HANNITY: Roy, let me -- I've got to tell you what I really think here, Roy. I don't think either one of these guys are racists. I don't think Senator Trent Lott is a racist.
INNIS: Nor me. Nor me.
HANNITY: I don't think Chris Dodd is a racist. You know what I think? I think both guys were trying to say something nice about older colleagues. That's not the issue.
But when Trent Lott did it, Chris Dodd was the first to scream and yell and jump up and down and make a political issue out of it.
INNIS: And to call upon the Republican leadership to dump Lott.
HANNITY: Well, I think the standard should be applied to him, Ellis. Otherwise he's a hypocrite. I don't think he's a racist, but I think he's hypocrite.
HENICAN: I'm glad you think that. As the only one of the four of us who is actually from the deep South, I understand it ... all the background, all...

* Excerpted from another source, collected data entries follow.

Relaxed structures: SrCuO6I

A uniaxial stress strained SrCuO6I along [1-100]. Positive strain is tensile. Indices refer to the conventional cell of the ordered crystal (P312). The atoms and the rest of the lattice relaxed, so that the only stress is the imposed one.

SrCuO6I (P312), spin-polarized, relaxed in r2SCAN+D4 (our DFT code):
{"group": "P312", "cell": {"a": 5.109, "c": 5.371}, "sites": [["Cu", "1d", "1/3", "2/3", 0.5], ["I", "1f", "2/3", "1/3", 0.5], ["O", "6l", 0.3841, 0.0148, 0.7001], ["Sr", "1a", 0, 0, 0]]}

SrCuO6I (P312), spin-polarized, relaxed in HISS (our DFT code):
{"group": "P312", "cell": {"a": 5.064, "c": 5.395}, "sites": [["Cu", "1d", "1/3", "2/3", 0.5], ["I", "1f", "2/3", "1/3", 0.5], ["O", "6l", 0.3847, 0.0159, 0.6948], ["Sr", "1a", 0, 0, 0]]}

SrCuO6I (P312), spin-polarized, relaxed in AM05 (SIESTA) (doubtful):
{"group": "P312", "cell": {"a": 5.226, "c": 5.33}, "sites": [["Cu", "1d", "1/3", "2/3", 0.5], ["I", "1f", "2/3", "1/3", 0.5], ["O", "6l", 0.3887, 0.0075, 0.7111], ["Sr", "1a", 0, 0, 0]]}

SrCuO6I (P312), -0.75% uniaxial strain along [1-100], spin-polarized, relaxed in HSE06 (our DFT code):
{"group": "C2", "cell": {"a": 5.119, "b": 8.773, "c": 5.421, "beta": 90.21}, "sites": [["Cu", "2b", 0, 0.6674, 0.5], ["I", "2b", 0, 0.3331, 0.5], ["O", "4c", 0.1242, 0.4927, 0.6965], ["O", "4c", 0.1779, 0.1917, 0.6965], ["O", "4c", 0.202, 0.8157, 0.697], ["Sr", "2a", 0, 0.9995, 0]]}

SrCuO6I (P312), -0.75% uniaxial strain along [1-100], spin-polarized, relaxed in PBEsol (our DFT code):
{"group": "C2", "cell": {"a": 5.146, "b": 8.82, "c": 5.376, "beta": 90.22}, "sites": [["Cu", "2b", 0, 0.6674, 0.5], ["I", "2b", 0, 0.3331, 0.5], ["O", "4c", 0.1248, 0.4935, 0.7014], ["O", "4c", 0.179, 0.191, 0.7015], ["O", "4c", 0.2007, 0.8154, 0.702], ["Sr", "2a", 0, 0.9995, 0]]}

SrCuO6I (P312), -0.75% uniaxial strain along [1-100], spin-polarized, relaxed in r2SCAN (our DFT code):
{"group": "C2", "cell": {"a": 5.134, "b": 8.8, "c": 5.413, "beta": 90.24}, "sites": [["Cu", "2b", 0, 0.6674, 0.5], ["I", "2b", 0, 0.3331, 0.5], ["O", "4c", 0.1246, 0.4929, 0.6986], ["O", "4c", 0.1784, 0.1914, 0.6986], ["O", "4c", 0.2016, 0.8156, 0.6992], ["Sr", "2a", 0, 0.9995, 0]]}

SrCuO6I (P312), -0.75% uniaxial strain along [1-100], spin-polarized, relaxed in r2SCAN+D4 (our DFT code):
{"group": "C2", "cell": {"a": 5.125, "b": 8.783, "c": 5.383, "beta": 90.24}, "sites": [["Cu", "2b", 0, 0.6674, 0.5], ["I", "2b", 0, 0.3331, 0.5], ["O", "4c", 0.1246, 0.4931, 0.6996], ["O", "4c", 0.1786, 0.1914, 0.6997], ["O", "4c", 0.2015, 0.8155, 0.7002], ["Sr", "2a", 0, 0.9995, 0]]}

SrCuO6I (P312), -0.75% uniaxial strain along [1-100], spin-polarized, relaxed in HISS (our DFT code):
{"group": "C2", "cell": {"a": 5.079, "b": 8.706, "c": 5.406, "beta": 90.21}, "sites": [["Cu", "2b", 0, 0.6673, 0.5], ["I", "2b", 0, 0.3331, 0.5], ["O", "4c", 0.1244, 0.4925, 0.6945], ["O", "4c", 0.1776, 0.1917, 0.6945], ["O", "4c", 0.2021, 0.8158, 0.695], ["Sr", "2a", 0, 0.9996, 0]]}

SrCuO6I (P312), -0.75% uniaxial strain along [1-100], spin-polarized, relaxed in AM05 (SIESTA):
{"group": "C2", "cell": {"a": 5.231, "b": 8.983, "c": 5.364, "beta": 90.19}, "sites": [["Cu", "2b", 0, 0.6673, 0.5], ["I", "2b", 0, 0.3331, 0.5], ["O", "4c", 0.1216, 0.4963, 0.708], ["O", "4c", 0.1849, 0.1914, 0.7082], ["O", "4c", 0.1978, 0.8122, 0.7088], ["Sr", "2a", 0, 0.9996, 0]]}

SrCuO6I (P312), +0.75% uniaxial strain along [1-100], spin-polarized, relaxed in HSE06 (our DFT code):
{"group": "C2", "cell": {"a": 5.09, "b": 8.906, "c": 5.399, "beta": 90.21}, "sites": [["Cu", "2b", 0, 0.334, 0.5], ["I", "2b", 0, 0.6664, 0.5], ["O", "4c", 0.1219, 0.5083, 0.3027], ["O", "4c", 0.1756, 0.8069, 0.3028], ["O", "4c", 0.1984, 0.1848, 0.3032], ["Sr", "2a", 0, 0.9995, 0]]}

SrCuO6I (P312), +0.75% uniaxial strain along [1-100], spin-polarized, relaxed in PBEsol (our DFT code):
{"group": "C2", "cell": {"a": 5.115, "b": 8.953, "c": 5.354, "beta": 90.23}, "sites": [["Cu", "2b", 0, 0.3341, 0.5], ["I", "2b", 0, 0.6665, 0.5], ["O", "4c", 0.1222, 0.5074, 0.2977], ["O", "4c", 0.1765, 0.8076, 0.2977], ["O", "4c", 0.1967, 0.185, 0.2983], ["Sr", "2a", 0, 0.9995, 0]]}

SrCuO6I (P312), +0.75% uniaxial strain along [1-100], spin-polarized, relaxed in r2SCAN (our DFT code):
{"group": "C2", "cell": {"a": 5.104, "b": 8.933, "c": 5.39, "beta": 90.24}, "sites": [["Cu", "2b", 0, 0.334, 0.5], ["I", "2b", 0, 0.6664, 0.5], ["O", "4c", 0.122, 0.508, 0.3005], ["O", "4c", 0.1758, 0.8072, 0.3006], ["O", "4c", 0.1977, 0.1848, 0.3011], ["Sr", "2a", 0, 0.9995, 0]]}

SrCuO6I (P312), +0.75% uniaxial strain along [1-100], spin-polarized, relaxed in r2SCAN+D4 (our DFT code):
{"group": "C2", "cell": {"a": 5.094, "b": 8.916, "c": 5.36, "beta": 90.24}, "sites": [["Cu", "2b", 0, 0.334, 0.5], ["I", "2b", 0, 0.6664, 0.5], ["O", "4c", 0.1219, 0.5078, 0.2995], ["O", "4c", 0.176, 0.8073, 0.2995], ["O", "4c", 0.1975, 0.1849, 0.3], ["Sr", "2a", 0, 0.9995, 0]]}

SrCuO6I (P312), +0.75% uniaxial strain along [1-100], spin-polarized, relaxed in HISS (our DFT code):
{"group": "C2", "cell": {"a": 5.05, "b": 8.837, "c": 5.384, "beta": 90.21}, "sites": [["Cu", "2b", 0, 0.3339, 0.5], ["I", "2b", 0, 0.6664, 0.5], ["O", "4c", 0.1221, 0.5084, 0.3048], ["O", "4c", 0.1754, 0.8069, 0.3048], ["O", "4c", 0.1985, 0.1847, 0.3052], ["Sr", "2a", 0, 0.9996, 0]]}

SrCuO6I (P312), +0.75% uniaxial strain along [1-100], spin-polarized, relaxed in AM05 (SIESTA):
{"group": "C2", "cell": {"a": 5.195, "b": 9.119, "c": 5.341, "beta": 90.3}, "sites": [["Cu", "2b", 0, 0.3343, 0.5], ["I", "2b", 0, 0.6664, 0.5], ["O", "4c", 0.1182, 0.5046, 0.2907], ["O", "4c", 0.182, 0.8074, 0.291], ["O", "4c", 0.1931, 0.188, 0.2918], ["Sr", "2a", 0, 0.9994, 0]]}

SrCuO6I (P312), +1.5% uniaxial strain along [1-100], spin-polarized, relaxed in HSE06 (our DFT code) (doubtful: two programs disagree under PBEsol):
{"group": "C2", "cell": {"a": 5.076, "b": 8.972, "c": 5.388, "beta": 90.42}, "sites": [["Cu", "2b", 0, 0.3345, 0.5], ["I", "2b", 0, 0.6662, 0.5], ["O", "4c", 0.1207, 0.5088, 0.3023], ["O", "4c", 0.1745, 0.8063, 0.3024], ["O", "4c", 0.1967, 0.185, 0.3032], ["Sr", "2a", 0, 0.9991, 0]]}

SrCuO6I (P312), +1.5% uniaxial strain along [1-100], spin-polarized, relaxed in PBEsol (our DFT code) (doubtful: two programs disagree under PBEsol):
{"group": "C2", "cell": {"a": 5.099, "b": 9.02, "c": 5.342, "beta": 90.46}, "sites": [["Cu", "2b", 0, 0.3347, 0.5], ["I", "2b", 0, 0.6663, 0.5], ["O", "4c", 0.1208, 0.5079, 0.2972], ["O", "4c", 0.1753, 0.807, 0.2974], ["O", "4c", 0.1948, 0.1851, 0.2984], ["Sr", "2a", 0, 0.999, 0]]}

SrCuO6I (P312), +1.5% uniaxial strain along [1-100], spin-polarized, relaxed in r2SCAN (our DFT code) (doubtful: two programs disagree under PBEsol):
{"group": "C2", "cell": {"a": 5.088, "b": 8.999, "c": 5.379, "beta": 90.47}, "sites": [["Cu", "2b", 0, 0.3347, 0.5], ["I", "2b", 0, 0.6662, 0.5], ["O", "4c", 0.1206, 0.5085, 0.3], ["O", "4c", 0.1746, 0.8065, 0.3002], ["O", "4c", 0.1958, 0.185, 0.3011], ["Sr", "2a", 0, 0.999, 0]]}

SrCuO6I (P312), +1.5% uniaxial strain along [1-100], spin-polarized, relaxed in r2SCAN+D4 (our DFT code):
{"group": "C2", "cell": {"a": 5.078, "b": 8.982, "c": 5.348, "beta": 90.48}, "sites": [["Cu", "2b", 0, 0.3347, 0.5], ["I", "2b", 0, 0.6662, 0.5], ["O", "4c", 0.1205, 0.5083, 0.299], ["O", "4c", 0.1747, 0.8066, 0.2991], ["O", "4c", 0.1955, 0.1851, 0.3001], ["Sr", "2a", 0, 0.999, 0]]}

SrCuO6I (P312), +1.5% uniaxial strain along [1-100], spin-polarized, relaxed in HISS (our DFT code):
{"group": "C2", "cell": {"a": 5.035, "b": 8.903, "c": 5.373, "beta": 90.43}, "sites": [["Cu", "2b", 0, 0.3345, 0.5], ["I", "2b", 0, 0.6662, 0.5], ["O", "4c", 0.1209, 0.5089, 0.3044], ["O", "4c", 0.1742, 0.8063, 0.3044], ["O", "4c", 0.1967, 0.1849, 0.3053], ["Sr", "2a", 0, 0.9991, 0]]}

SrCuO6I (P312), +1.5% uniaxial strain along [1-100], spin-polarized, relaxed in AM05 (SIESTA) (doubtful):
{"group": "C2", "cell": {"a": 5.165, "b": 9.187, "c": 5.322, "beta": 91.06}, "sites": [["Cu", "2b", 0, 0.3313, 0.5], ["I", "2b", 0, 0.664, 0.5], ["O", "4c", 0.1171, 0.5065, 0.2884], ["O", "4c", 0.19, 0.8064, 0.2963], ["O", "4c", 0.1985, 0.1913, 0.2815], ["Sr", "2a", 0, 0.9964, 0]]}

SrCuO6I (P312), +1.5% uniaxial strain along [1-100], other dimensions held, spin-polarized, relaxed in HSE06 (our DFT code) (doubtful: two programs disagree under PBEsol):
{"group": "C2", "cell": {"a": 5.104, "b": 8.972, "c": 5.41, "beta": 90.0}, "sites": [["Cu", "2b", 0, 0.6658, 0.5], ["I", "2b", 0, 0.3336, 0.5], ["O", "4c", 0.1218, 0.4912, 0.6967], ["O", "4c", 0.176, 0.1936, 0.6968], ["O", "4c", 0.1992, 0.8151, 0.6961], ["Sr", "2a", 0, 0.0006, 0]]}

SrCuO6I (P312), +1.5% uniaxial strain along [1-100], other dimensions held, spin-polarized, relaxed in PBEsol (our DFT code) (doubtful: two programs disagree under PBEsol):
{"group": "C2", "cell": {"a": 5.131, "b": 9.02, "c": 5.365, "beta": 90.0}, "sites": [["Cu", "2b", 0, 0.6657, 0.5], ["I", "2b", 0, 0.3336, 0.5], ["O", "4c", 0.1222, 0.4921, 0.7017], ["O", "4c", 0.1769, 0.1929, 0.7018], ["O", "4c", 0.1976, 0.815, 0.7009], ["Sr", "2a", 0, 0.0007, 0]]}

SrCuO6I (P312), +1.5% uniaxial strain along [1-100], other dimensions held, spin-polarized, relaxed in r2SCAN (our DFT code) (doubtful: two programs disagree under PBEsol):
{"group": "C2", "cell": {"a": 5.119, "b": 8.999, "c": 5.402, "beta": 90.0}, "sites": [["Cu", "2b", 0, 0.6658, 0.5], ["I", "2b", 0, 0.3336, 0.5], ["O", "4c", 0.122, 0.4915, 0.6989], ["O", "4c", 0.1762, 0.1933, 0.699], ["O", "4c", 0.1986, 0.8151, 0.6982], ["Sr", "2a", 0, 0.0007, 0]]}

SrCuO6I (P312), +1.5% uniaxial strain along [1-100], other dimensions held, spin-polarized, relaxed in r2SCAN+D4 (our DFT code):
{"group": "C2", "cell": {"a": 5.109, "b": 8.982, "c": 5.371, "beta": 90.0}, "sites": [["Cu", "2b", 0, 0.6657, 0.5], ["I", "2b", 0, 0.3336, 0.5], ["O", "4c", 0.122, 0.4917, 0.6999], ["O", "4c", 0.1764, 0.1933, 0.7], ["O", "4c", 0.1983, 0.8151, 0.6992], ["Sr", "2a", 0, 0.0007, 0]]}

SrCuO6I (P312), +1.5% uniaxial strain along [1-100], other dimensions held, spin-polarized, relaxed in HISS (our DFT code):
{"group": "C2", "cell": {"a": 5.064, "b": 8.903, "c": 5.395, "beta": 90.0}, "sites": [["Cu", "2b", 0, 0.6658, 0.5], ["I", "2b", 0, 0.3336, 0.5], ["O", "4c", 0.122, 0.4911, 0.6946], ["O", "4c", 0.1757, 0.1937, 0.6947], ["O", "4c", 0.1993, 0.8152, 0.694], ["Sr", "2a", 0, 0.0006, 0]]}

SrCuO6I (P312), +1.5% uniaxial strain along [1-100], other dimensions held, spin-polarized, relaxed in AM05 (SIESTA) (doubtful):
{"group": "C2", "cell": {"a": 5.226, "b": 9.187, "c": 5.329, "beta": 90.0}, "sites": [["Cu", "2b", 0, 0.6665, 0.5], ["I", "2b", 0, 0.334, 0.5], ["O", "4c", 0.1147, 0.4949, 0.7111], ["O", "4c", 0.1876, 0.1949, 0.7092], ["O", "4c", 0.1985, 0.8094, 0.7119], ["Sr", "2a", 0, 0.0013, 0]]}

HANNITY: I lived in the deep South, by the way.
HENICAN: I know. Let me talk as a Louisiana guy here.
I mean, there is a lot of bad history, you know? And there's stuff down there that happened that's impossible to defend today.
HANNITY: But not -- but that is not Trent Lott. I know the man. He's not a racist. Neither is Chris Dodd. But Chris Dodd shouldn't have jumped on Lott. That's the point.
HENICAN: I will take you on your word on that, Sean, but let's remember: Trent did hang around a lot of bad people way into the '90s now.
INNIS: But isn't there a resounding silence that...
COLMES: Roy gets the last word. Good to see you, Ellis. Glad to see you. That's all for tonight.